I’m writing in the evening of Palm Sunday. This morning in church we carried palm branches down the High Street, singing the praises of Jesus as we welcomed him to Wednesfield just as he was welcomed to Jerusalem. Then we stood (apart from two who fainted) for the reading of the Passion from Luke.
So these events are all high in my mind at the moment. And I’ve just been struck by Mark’s phrase in 14:33 – ‘Jesus began to be distressed and agitated.’ This isn’t something we’ve seen before. Jesus seems always to be collected and self-controlled. Not always calm, but I find it hard to think of him being ‘agitated’. But this is a human decision which he takes like any other person would. Knowing that he could run, disappear, he still chooses to do what is right, to complete his calling even against his own wishes. The coming hours will be terrible, and his wish that there were another way to achieve our salvation is real and compelling.
That’s why there’s one line I really dislike in one of my favourite hymns, ‘My song is love unknown’, which we sang this morning. The line is this,
Yet cheerful he to suffering goes, that he his foes from thence might free.

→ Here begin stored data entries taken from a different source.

Computed values

## amorphous InGaZnO4 (cooled at 270 K/ps), H atom (neighbours Ga at 1.71 Å (which has 3 O), Zn at 1.76 Å (3 O); nearest O at 2.60 and 2.73 Å) at an O vacancy holding one H (charge 0; as H on metal; the missing O was bonded to 1 In, 1 Ga and 2 Zn; nearest metals Ga at 1.8 Å, Zn at 2.1 Å, In at 2.4 Å, Zn at 2.6 Å and Ga at 2.6 Å)
HSE06 on r2SCAN geometries results
remark: a learned potential made the glass; this form is never the stable one in HSE06
s-orbital spin population in the atom's PAW sphere: 0.006 electrons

Simulation summary

Sn2BaS3 (Cm, No. 8) was studied in a fit to the RPA's screening (on r2SCAN's bands), where its screening parameter equals 1.21 Å⁻¹. Ga3AsSe2 (P3m1, No. 156) was studied in a fit to the RPA's screening (on r2SCAN's bands), where its screening parameter equals 1.20 Å⁻¹.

There is nothing cheerful in Jesus’ choice to go through with his suffering. Willing, loving, faithful – any of these words would do. Not cheerful. His distress and agitation are real: the Cross is real, and it will be enough to daunt any sane person, however holy and courageous.
Yet Jesus will go through with it, not cheerfully but willing and loving – for you and for me. That’s why this week is Holy.